Lifting the lid on the Queen's Property portfolio

Given the vast wealth of the Royal Family, it certainly shouldn’t come as a surprise to hear that Queen Elizabeth II’s property portfolio spreads the width and breadth of the British Isles. Yet figures released by the Crown Estate last year paint a picture of a stunning property portfolio, almost incomprehensible in its wealth. 

At present, the estate is valued at an astonishing £13.1 billion, even though the Queen herself doesn’t own all of the property associated with it and whomever sits on the throne isn’t able to sell parts of it off at will. Properties themselves can be split between those owned by the Queen herself and land that falls under the control of the Crown Estate itself; any monarch won’t receive revenue from this property. 

Still, the magnitude of some of the properties contained within the estate is remarkable, with 7,936 plots owned and land of their own within 271 of the 342 districts across England and Wales ranging from grand hotels to historic castles.
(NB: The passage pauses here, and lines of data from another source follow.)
C 14.381 2.178 7.705
C 19.723 2.221 7.697
C 30.079 2.282 7.71
C 24.907 2.394 7.702
Si 5.182 2.797 7.699
Si 10.752 2.758 7.67
Si 16.153 2.822 7.701
Si 21.47 2.865 7.696
Si 31.849 2.888 7.699
C 5.249 4.698 7.69
C 10.688 4.66 7.686
C 16.067 4.713 7.698
C 21.395 4.751 7.7
C 31.92 4.778 7.697
C 26.657 4.865 7.714
Si 7.056 5.309 7.663
Si 12.469 5.316 7.694
Si 17.838 5.355 7.698
Si 23.148 5.403 7.705
Si 28.424 5.456 7.704
C 7.078 7.23 7.682
C 12.444 7.226 7.696
C 17.797 7.251 7.698
C 23.118 7.285 7.701
C 28.426 7.325 7.696
Si 10.655 7.855 7.693
Si 16.013 7.87 7.698
Si 21.342 7.887 7.699
Si 26.65 7.914 7.701
C 10.658 9.772 7.697
C 16.007 9.764 7.699
C 21.328 9.766 7.697
C 26.644 9.778 7.692
Si 14.23 10.403 7.699
Si 19.558 10.396 7.698
Si 24.868 10.383 7.694
C 14.253 12.308 7.703
C 19.573 12.287 7.7
C 24.866 12.252 7.69
Si 16.041 12.93 7.702
Si 21.348 12.899 7.697
C 16.098 14.823 7.705
C 21.391 14.781 7.698
Si 17.893 15.45 7.705
C 18.009 17.346 7.71
Si 16.258 17.995 7.708
C 28.181 -0.279 7.773
Si 26.664 3.006 7.756
C 6.747 -0.522 7.913
C 8.279 -0.527 8.627
Si 8.809 -2.357 9.06
Si 7.941 2.72 9.127
C 17.576 -17.965 9.22
Si 19.365 -17.342 9.224
C 19.453 -15.448 9.221
Si 15.948 -14.783 9.221
Si 21.24 -14.823 9.221
C 15.979 -12.896 9.222
C 21.282 -12.92 9.219
Si 14.208 -12.279 9.222
Si 19.51 -12.288 9.221
Si 24.855 -12.31 9.213
C 14.207 -10.404 9.221
C 19.52 -10.396 9.222
C 24.867 -10.399 9.219
Si 12.432 -9.796 9.219
Si 17.741 -9.767 9.222
Si 23.085 -9.755 9.221
Si 28.433 -9.758 9.22
C 12.418 -7.926 9.214
C 17.72 -7.874 9.223
C 23.077 -7.845 9.224
C 28.443 -7.832 9.23
Si 8.883 -7.341 9.2
Si 14.173 -7.284 9.218
Si 19.489 -7.241 9.224
Si 24.86 -7.196 9.224
Si 30.236 -7.204 9.233
C 8.879 -5.479 9.175
C 14.133 -5.406 9.219
C 19.435 -5.351 9.226
C 24.833 -5.288 9.226
C 30.265 -5.293 9.243
Si 5.41 -4.818 9.22
Si 10.619 -4.832 9.204
Si 15.874 -4.746 9.226
Si 21.201 -4.706 9.226
Si 32.088 -4.695 9.231
Si 26.626 -4.612 9.231
C 5.498 -2.94 9.228
C 10.576 -2.937 9.211
C 15.77 -2.853 9.233
C 21.08 -2.814 9.228
C 32.187 -2.804 9.235
C 26.576 -2.684 9.228
Si 3.787 -2.248 9.235
Si 13.98 -2.248 9.24
Si 19.265 -2.198 9.23
Si 24.691 -2.113 9.201
Si 30.411 -2.107 9.229
C 19.043 -0.314 9.229
C 30.821 -0.253 9.165
C 36.006 -0.302 9.23
C 24.408 -0.233 9.158
Si 0.505 0.321 9.248
Si 17.247 0.311 9.241
Si 22.559 0.361 9.207
Si 32.554 0.358 9.207
C 6.069 2.131 9.222
C 11.662 2.12 9.241
C 17.068 2.205 9.237
C 22.351 2.248 9.236
C 32.71 2.254 9.23
Si 2.487 2.831 9.247
Si 13.453 2.783 9.245
Si 18.825 2.843 9.234
Si 34.481 2.868 9.231
Si 29.256 2.983 9.25
C 7.954 4.642 9.181
C 13.376 4.681 9.236
C 18.74 4.731 9.236
C 29.304 4.851 9.236
Si 9.759 5.28 9.22
Si 15.157 5.335 9.237
Si 20.501 5.374 9.237
Si 31.067 5.433 9.236
C 9.758 7.208 9.23
C 15.122 7.239 9.237
C 20.462 7.263 9.237
C 25.768 7.315 9.244
Si 7.978 7.864 9.225
Si 13.333 7.861 9.237
Si 18.683 7.878 9.237
Si 23.994 7.904 9.24
Si 29.31 7.916 9.236
C 13.332 9.767 9.238
C 18.672 9.765 9.237
C 23.983 9.772 9.234
Si 11.553 10.42 9.237
Si 16.899 10.399 9.238
Si 22.212 10.391 9.236
C 11.57 12.342 9.241
C 16.92 12.297 9.24
C 22.217 12.271 9.235
Si 18.7 12.918 9.239
Si 23.991 12.868 9.228
Si 13.367 12.952 9.24
C 13.414 14.85 9.242
C 18.755 14.808 9.242
Si 20.54 15.428 9.24
Si 15.223 15.468 9.243
C 15.333 17.365 9.244
Si 18.913 17.98 9.25
C 13.698 -0.366 9.295
C 3.975 -0.35 9.265
Si 5.767 0.241 9.301
Si 11.821 0.22 9.342
C 27.508 2.438 9.28
Si 24.073 2.927 9.257
C 24.029 4.803 9.255
Si 25.784 5.445 9.259
Al 27.819 0.528 9.564
Si 8.34 0.213 10.448
C 9.766 -7.944 10.738
Si 11.529 -7.323 10.744
C 11.508 -5.458 10.737
Si 8.022 -4.868 10.711
C 8.059 -3.007 10.651
C 21.689 -0.291 10.737
Si 29.951 0.519 10.657
C 8.796 2.082 10.658
Si 7.063 5.295 10.743
C 20.232 -17.978 10.761
Si 22.037 -17.359 10.765
C 22.12 -15.464 10.758
C 16.806 -15.435 10.761
Si 18.582 -14.81 10.762
Si 23.919 -14.849 10.752
C 13.322 -12.89 10.761
C 18.624 -12.913 10.761
C 23.954 -12.938 10.752
Si 16.856 -12.282 10.761
Si 22.178 -12.295 10.757
C 11.55 -10.41 10.757
C 16.86 -10.397 10.761
C 22.191 -10.394 10.759
C 27.539 -10.41 10.755
Si 9.774 -9.809 10.752
Si 15.084 -9.775 10.759
Si 20.409 -9.76 10.761
Si 25.761 -9.752 10.758
C 15.062 -7.891 10.759
C 20.393 -7.859 10.762
C 25.761 -7.83 10.764
Si 16.824 -7.256 10.761
Si 22.171 -7.22 10.763
Si 27.546 -7.175 10.768
C 6.258 -5.462 10.752
C 16.772 -5.371 10.764
C 22.126 -5.324 10.764
C 27.536 -5.246 10.782
Si 13.249 -4.798 10.758
Si 18.527 -4.725 10.765
Si 23.907 -4.664 10.763
Si 29.341 -4.598 10.768
C 2.894 -2.865 10.776
C 13.182 -2.918 10.768
C 18.41 -2.833 10.769
C 23.812 -2.763 10.756
C 29.34 -2.633 10.767
Si 11.416 -2.364 10.781
Si 6.378 -2.299 10.763
Si 16.612 -2.217 10.772
Si 21.954 -2.169 10.76
Si 33.129 -2.174 10.764
Si 27.364 -2.053 10.841
C 6.595 -0.402 10.842
C 1.363 -0.317 10.796
C 16.403 -0.331 10.779
C 33.365 -0.283 10.761
Si 3.181 0.298 10.822
Si 14.595 0.287 10.795
Si 19.892 0.328 10.758
Si 35.158 0.336 10.771
Si 25.121 0.379 10.769
C 3.369 2.189 10.789
C 14.397 2.18 10.778
C 19.717 2.221 10.772
C 24.95 2.285 10.79
C 30.143 2.391 10.777
Si 10.683 2.685 10.754
Si 5.202 2.783 10.782
Si 16.161 2.825 10.776
Si 21.462 2.865 10.772
Si 31.884 2.932 10.772
Si 26.669 2.969 10.81
C 10.655 4.62 10.765
C 5.256 4.688 10.77
C 16.071 4.714 10.775
C 21.391 4.752 10.776
C 26.656 4.841 10.807
C 31.944 4.81 10.773
Si 12.452 5.296 10.771
Si 17.84 5.356 10.775
Si 23.142 5.416 10.781
Si 28.423 5.442 10.782
C 7.08 7.222 10.759
C 12.435 7.215 10.773
C 17.799 7.252 10.776
C 23.113 7.292 10.778
C 28.425 7.316 10.777
Si 10.653 7.856 10.77
Si 16.014 7.871 10.775
Si 21.34 7.89 10.776
Si 26.651 7.912 10.78
C 10.658 9.772 10.774
C 16.007 9.765 10.776
C 21.327 9.768 10.775
C 26.644 9.775 10.77
Si 14.23 10.405 10.776
Si 19.557 10.397 10.776
Si 24.869 10.384 10.772
C 14.252 12.31 10.779
C 19.572 12.287 10.777
C 24.868 12.256 10.767
Si 16.041 12.931 10.779
Si 21.347 12.898 10.775
C 16.098 14.824 10.781
C 21.39 14.779 10.776
Si 17.893 15.451 10.782
C 18.007 17.349 10.787
Si 16.255 17.995 10.785
C 11.025 -0.534 10.991
C 26.832 -0.279 11.024
C 9.483 -0.554 11.668
Si 7.953 2.723 12.245
C 24.213 -0.256 12.273
C 30.682 -0.224 12.255
Si 0.5 0.322 12.322
Si 17.24 0.311 12.321
Si 22.482 0.353 12.292
Si 32.502 0.365 12.284
C 6.1 2.141 12.338
C 11.688 2.121 12.297
C 17.065 2.204 12.318
C 22.339 2.249 12.309
C 32.702 2.254 12.31
Si 13.465 2.795 12.308
Si 18.824 2.841 12.314
Si 24.064 2.934 12.308
Si 29.263 2.938 12.321
Si 34.479 2.865 12.312
C 7.958 4.645 12.281
C 13.381 4.688 12.311
C 18.739 4.729 12.315
C 24.024 4.806 12.314
C 29.291 4.819 12.322
Si 9.759 5.284 12.3
Si 15.16 5.339 12.312
Si 20.501 5.373 12.315
Si 25.781 5.444 12.334
Si 31.06 5.42 12.311
C 9.759 7.21 12.307
C 15.123 7.24 12.313
C 20.462 7.263 12.315
C 25.767 7.314 12.323
Si 7.978 7.864 12.302
Si 13.334 7.86 12.311
Si 18.683 7.878 12.315
Si 23.993 7.903 12.317
Si 29.309 7.917 12.313
C 13.334 9.764 12.313
C 18.672 9.765 12.315
C 23.983 9.772 12.312
Si 11.556 10.415 12.314
Si 16.899 10.399 12.316
Si 22.211 10.39 12.313
C 11.576 12.33 12.319
C 16.919 12.297 12.318
C 22.217 12.271 12.313
Si 13.37 12.949 12.32
Si 18.7 12.919 12.317
Si 23.992 12.865 12.307
C 13.421 14.845 12.323
C 18.755 14.809 12.319
Si 20.54 15.43 12.318
Si 15.226 15.466 12.322
C 15.339 17.363 12.325
Si 18.915 17.98 12.33
C 27.507 2.35 12.375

They feature:

Sandringham House

Inherited from the Queen’s father and located in Norfolk, Sandringham House is a 20,000-acre estate which passed to her when George VI died in 1952. It’s typically where the Queen spends her winters and was the setting for her first televised Christmas message. 


The Crown owns several palaces across London, including, unsurprisingly, Buckingham Palace, Clarence House and St. James’ Palace, all of which are maintained by the Royal Household Property Section. That will offer clarity for those of you who may have wondered how the Queen and her family were able to keep up with what will surely be an astronomical amount of tidying up. 


What’s a monarch without their castle(s)? The Queen and Prince Phillip spend the majority of their summer at their 20,000-hectare Scottish estate Balmoral Castle in Aberdeenshire, but can also lay claim to Lancaster Castle in Lancashire, Pickering Castle in Yorkshire and Hillsborough Castle in Northern Ireland, to name but a few.

Beyond this, the Crown Estate also own the site for the world-famous Gold Cup, Ascot Racecourse in Berkshire, the entirety of Regent Street and St. James’ Market in London, around 263,000 acres of farmland across Great Britain and, funnily enough, fishing rights in Scotland. That means that any of you fancying a trip north of the border to catch whales and sturgeons could find yourself in hot water with the Crown, as these are designated ‘royal fish’ and will presumably be less-than impressed with being caught.